My code is based on the unslot tutorial here: https://colab.research.google.com/github/timothelaborie/text_classification_scripts/blob/main/unsloth_classification.ipynb . I am attaching a modified dataset in which the number of classes is restricted to 2 and the prevalence of the positive class is 1%.
Here are the inputs of my code:
LLMpath=/cluster/home/Qwen2.5-0.5B-bnb-4bit
notesPath=/cluster/home/finance_sentiment_multiclass_low_prevalence.csv
resultsDir=/cluster/home/
batchSizeTest=3
batchSizeTrain=2
learningRate=0.00005
nEpochs=3
gradientSteps=4
With the attached dataset, I cannot exactly reproduce the error for my original dataset.
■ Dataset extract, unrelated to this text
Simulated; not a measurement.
{"material": "amorphous InGaZnO₄", "defect": "Zr in place of In", "method": "These results are calculated by density functional theory, in the hybrid HSE06 unless a key names another functional. The film is modelled by 6 periodic cells, with no surface, which were chosen from 8 for a low energy and a wide gap. First the learned potential PET-MAD-S 1.6 quenched them from the melt at about 60 K/ps, with springs to keep hot anions from pairing. r²SCAN then aged each by keeping whichever of over 100 local disturbances lowered it, and r²SCAN+rVV10 relaxed it to zero stress. Plain r²SCAN then relaxed its atoms once more. Each site is a random In atom of a cell. The film only relaxes about the defect, and isn't melted or annealed with it, so an impurity that was there during growth may be bonded otherwise. Our plane-wave PAW DFT code relaxed each charge at fixed volume and spin, first in r²SCAN (500 eV) from distorted starts and from the neighbouring charges' structures, and then in HSE06 (450 eV) from the best of those, at the k-point (¼, ¼, ¼), with Γ too for the band edges. Spin–orbit coupling and zero-point motion are left out. Charged cells have Kumagai and Oba's correction, and vertical levels that of Gake et al., both in our own code, with the film's dielectric constants from perturbation theory in r²SCAN, at Γ in one to three of its cells.", "known_error": "In our tests, mostly on vacancies, H and main-group guests in oxides and nitrides, a site's thermodynamic level in HSE06 moved by 0.05 eV in VASP at the same structures (root mean square), by 0.2 in a cell four times as large, and by 0.2 with 60% more starts, which moved a mean of six sites by 0.1. Most hardly moved, and a few by 1 eV or more. Those starts moved HSE06's vertical levels by 0.4 eV, and formation energies in both HSE06 and r²SCAN by 0.2, apart from two sites in Si₃N₄. Where we compared them, HSE06's gaps of such cells lay from about 1.5 eV under measured ones (SiO₂ and AlN) to about 1 over (Nb₂O₅), so whether a level near an edge is in a real film's gap isn't settled.", "check_against_measurements": "In HSE06, eleven vertical levels in amorphous oxides were 0.9 eV from measured absorption, photoemission and detrapping energies (root mean square), which misses our bar of 0.6, though an absorption also has the attraction that these leave out. The error in a change was 1.2 eV, against 2.1 for predicting none. HSE06's thermodynamic levels in two silicate glasses failed against redox potentials in melts: under 80% of pairs were in order, and changes were worse than predicting none. A melt compensates each charge and these cells don't, and the errors follow the defect's charge, by about 1 eV for each unit.", "definitions": "A level is the Fermi level at which two relaxed charges are equal in energy, whatever barrier lies between them. A vertical level keeps the atoms of its first charge, and has no attraction between electron and hole. Each method's edges are its own highest filled and lowest empty levels of the same cell with nothing added. They can be tail states, and they and the film's own traps can lie on the miscoordinated atoms that a fast quench leaves. U is the level at which a charge gains an electron less that at which it loses one. It is given only at sites where every carrier is on or beside the defect, and the spin on the Zr changes in both steps with no bond between anions made or broken, so its mean needn't be the difference of the mean levels. A carrier counts as spread if under about half of it lies in a sphere of 15 atoms' volume. So small a cell can't hold a shallow, hydrogen-like state. A state with no unpaired electron is spin-restricted. Each method has its own state of each charge, which is the lowest that it found, except that one with a spread carrier has to be 0.7 eV lower to count, and one with a carrier trapped elsewhere 0.5 eV. Charges that weren't tried can be lower, as the film itself can trap further carriers. A bond is any contact within 0.45 Å of the covalent radii's sum that no third atom bridges at over 80°. Formation energies have the Fermi level at the method's own valence edge, and exchange atoms with ω-Zr and tetragonal In. They leave out what the glass itself gained, where undoing the defect shows a gain. If the Zr held all the change, its formal valence would be the charge plus 3. An atom's spin or share is that in its Voronoi cell.", "charges_tried": ["+1", "0", "−1"], "site": "6 of 6", "place_angstrom": [9.42, 7.43, 0.89], "bonds_of_the_In_that_was_there_in_r2scan": "O at 2.06, O at 2.13, O at 2.17, O at 2.26, O at 2.29, O at 2.30 Å", "the_host_cells_atoms_by_number_of_bonds_in_r2scan": {"Ga": {"4": 10, "5": 4, "6": 1}, "In": {"5": 8, "6": 7}, "O": {"3": 29, "4": 31}, "Zn": {"3": 1, "4": 10, "5": 4}}, "structure_before_relaxing_made_from_the_r2scan_host": {"lattice_angstrom": [[10.852, 0.009, 0.116], [0.005, 11.096, 0.023], [0.115, 0.02, 10.898]], "positions_angstrom": {"Ga1": [1.98, 8.16, 0.97], "Ga2": [5.51, 4.21, 3.62], "Ga3": [10.78, 1.68, 2.45], "Ga4": [3.16, 4.22, 8.77], "Ga5": [2.85, 0.72, 4.8], "Ga6": [7.01, 8.14, 6.9], "Ga7": [9.15, 3.21, 10.74], "Ga8": [-0.01, 5.17, 2.72], "Ga9": [3.76, 7.09, 9.47], "Ga10": [5.55, 5.18, 7.57], "Ga11": [4.86, 7.73, 2.02], "Ga12": [4.9, 6.99, 5.09], "Ga13": [1.64, 10.48, 9.37], "Ga14": [3.97, 1.52, 7.95], "Ga15": [0.06, 2.41, 5.04], "In16": [0.74, 5.44, 10.12], "In17": [9.33, 0.13, 10.84], "In18": [3.83, 9.48, 6.91], "In19": [6.89, 8.58, 10.39], "In20": [1.81, 6.89, 6.87], "In21": [9.7, 8.4, 8.48], "In22": [0.25, 2.29, 8.01], "In23": [10.63, 9.72, 3.07], "In24": [7.03, 9.74, 2.78], "In25": [8.84, 0.07, 5.67], "In26": [7.78, 1.88, 2.81], "In27": [2.65, 11.22, 1.82], "In28": [6.36, 1.34, 10.68], "In29": [6.59, 5.05, 0.94], "O30": [7.24, 0.03, 4.24], "O31": [2.4, 2.44, 8.46], "O32": [6.36, 2.83, 1.26], "O33": [9.89, 6.07, 4.13], "O34": [5.69, 9.21, 1.35], "O35": [6.45, 10.56, 9.72], "O36": [4.61, 5.48, 9.2], "O37": [4.25, 0.77, 0.54], "O38": [7.52, 0.29, 1.38], "O39": [4.84, 8.38, 10.06], "O40": [3.23, 7.75, 5.34], "O41": [2.32, 6.85, 10.66], "O42": [8.4, 1.73, 9.76], "O43": [2.53, 4.11, 10.57], "O44": [-0.14, 0.96, 6.41], "O45": [4.26, 1.05, 6.19], "O46": [8.71, 8.5, 2.8], "O47": [10.74, 3.49, 9.83], "O48": [7.59, 7.55, 8.59], "O49": [2.96, 8.03, 8.11], "O50": [9.97, 6.67, 9.68], "O51": [7.92, 4.44, 10.33], "O52": [2.38, 10.36, 5.8], "O53": [7.41, 1.24, 6.77], "O54": [4.79, 6.08, 1.21], "O55": [9.07, 9.21, 10.45], "O56": [1.63, 5.49, 5.31], "O57": [1.62, 2.02, 1.53], "O58": [10.26, 9.62, 5.09], "O59": [10.41, 0.04, 1.59], "O60": [4.02, 0.57, 3.37], "O61": [1.85, 5.41, 2.53], "O62": [0.33, 8.14, 1.71], "O63": [2.05, 2.44, 4.96], "O64": [2.31, 9.88, 11.06], "O65": [9.35, 2.55, 1.52], "O66": [4.03, 3.65, 2.54], "O67": [5.84, 9.59, 6.77], "O68": [3.09, 8.12, 2.42], "O69": [3.36, 10.88, 8.65], "O70": [6.24, 2.58, 4.07], "O71": [5.53, 6.85, 6.8], "O72": [7.85, 7.39, 5.49], "O73": [10.42, 3.55, 6.54], "O74": [10.58, 7.14, 6.85], "O75": [5.79, 7.75, 3.66], "O76": [4.19, 3.95, 7.16], "O77": [1.3, 11.23, 3.43], "O78": [8.48, 9.68, 7.24], "O79": [10.24, 5.44, 1.14], "O80": [9.61, 1.44, 4.08], "O81": [7.25, 4.56, 7.67], "O82": [7.41, 6.98, 0.69], "O83": [0.5, 0.83, 9.68], "O84": [4.46, 5.23, 4.71], "O85": [0.61, 9.52, 8.22], "O86": [7.01, 5.08, 3.0], "O87": [1.76, 5.32, 8.25], "O88": [5.48, 2.07, 8.86], "O89": [0.21, 3.41, 3.37], "Zn90": [6.93, 10.81, 7.91], "Zn91": [4.45, 10.25, 10.31], "Zn92": [3.23, 5.01, 1.14], "Zn93": [7.74, 6.73, 3.68], "Zn94": [10.51, 5.32, 5.87], "Zn95": [1.59, 2.38, 10.54], "Zn96": [7.19, 2.69, 8.01], "Zn97": [9.67, 7.8, 5.23], "Zn98": [2.2, 3.36, 3.05], "Zn99": [2.99, 4.13, 5.66], "Zn100": [5.96, 1.13, 5.34], "Zn101": [0.63, 10.22, 6.4], "Zn102": [4.82, 1.91, 2.2], "Zn103": [8.26, 5.74, 8.96], "Zn104": [2.43, 6.71, 3.83], "Zr105": [9.42, 7.43, 0.89]}}, "gap_in_hse06_ev": 2.77, "gap_in_r2scan_ev": 1.54, "levels": [{"charges": "+1/0", "above_valence_edge_in_hse06_ev": null, "below_conduction_edge_in_hse06_ev": null, "notes_on_hse06": ["Here there is no value, as a carrier is spread over the cell at charge 0."]}, {"charges": "0/−1", "above_valence_edge_in_hse06_ev": null, "below_conduction_edge_in_hse06_ev": null, "notes_on_hse06": ["Here there is no value, as a carrier is spread over the cell at charge 0 and −1."]}], "states_in_hse06": [{"charge": "+1", "unpaired_electrons": 0, "lowest_of_the_charges_tried_at_fermi_levels": "throughout the gap", "formation_energy_in_r2scan_ev": -6.81, "correction_included_in_hse06_ev": 0.19, "bonds_of_the_added_Zr": "O at 1.99, O at 2.07, O at 2.12, O at 2.16, O at 2.17, O at 2.20 Å", "unpaired_electrons_tried_in_either_method": [0], "starts": {"HSE06": 1, "r²SCAN": 6}, "largest_force_ev_per_angstrom": 0.026, "relaxed_positions_of_atoms_that_moved_over_0.15_angstrom": {"O46": [8.77, 8.53, 2.66], "O79": [10.25, 5.6, 1.18], "Zn93": [7.71, 6.61, 3.81]}}, {"charge": "0", "unpaired_electrons": 1, "carriers": "some spread over the cell", "bonds_of_the_added_Zr": "O at 1.98, O at 2.06, O at 2.12, O at 2.16, O at 2.17, O at 2.19 Å", "atoms_with_most_spin": [{"atom": "In22", "spin": 0.04, "from_the_added_atom_angstrom": 6.5, "bonds": "O at 2.12, O at 2.12, O at 2.13, O at 2.21, O at 2.23 Å"}], "other_minima": [{"uncorrected_energy_over_this_in_hse06_ev": 0.33, "unpaired_electrons": 1}], "unpaired_electrons_tried_in_either_method": [1], "starts": {"HSE06": 3, "r²SCAN": 8}, "largest_force_ev_per_angstrom": 0.02, "relaxed_positions_of_atoms_that_moved_over_0.15_angstrom": {"O79": [10.24, 5.6, 1.19]}}, {"charge": "−1", "unpaired_electrons": 0, "carriers": "some spread over the cell", "bonds_of_the_added_Zr": "O at 1.98, O at 2.06, O at 2.12, O at 2.16, O at 2.17, O at 2.19 Å", "other_minima": [{"uncorrected_energy_over_this_in_hse06_ev": 0.53, "unpaired_electrons": 2}], "unpaired_electrons_tried_in_either_method": [0, 2], "starts": {"HSE06": 4, "r²SCAN": 11}, "largest_force_ev_per_angstrom": 0.016, "relaxed_positions_of_atoms_that_moved_over_0.15_angstrom": {"O79": [10.24, 5.6, 1.19]}}]}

I can only get a loss value of 0. But I suspect that the negative loss I am experiencing is due to 1) low prevalence and 2) round of errors. For my other targets, in my actual dataset, I don't have this problem if the positive class has high prevalence.
I have also attached my unsloth environment. Is there a problem with my code? Or any insights with how my data preparation might have gone wrong? My actual dataset has very long texts. I normally use max_seq_length=8192.
Thank you so much!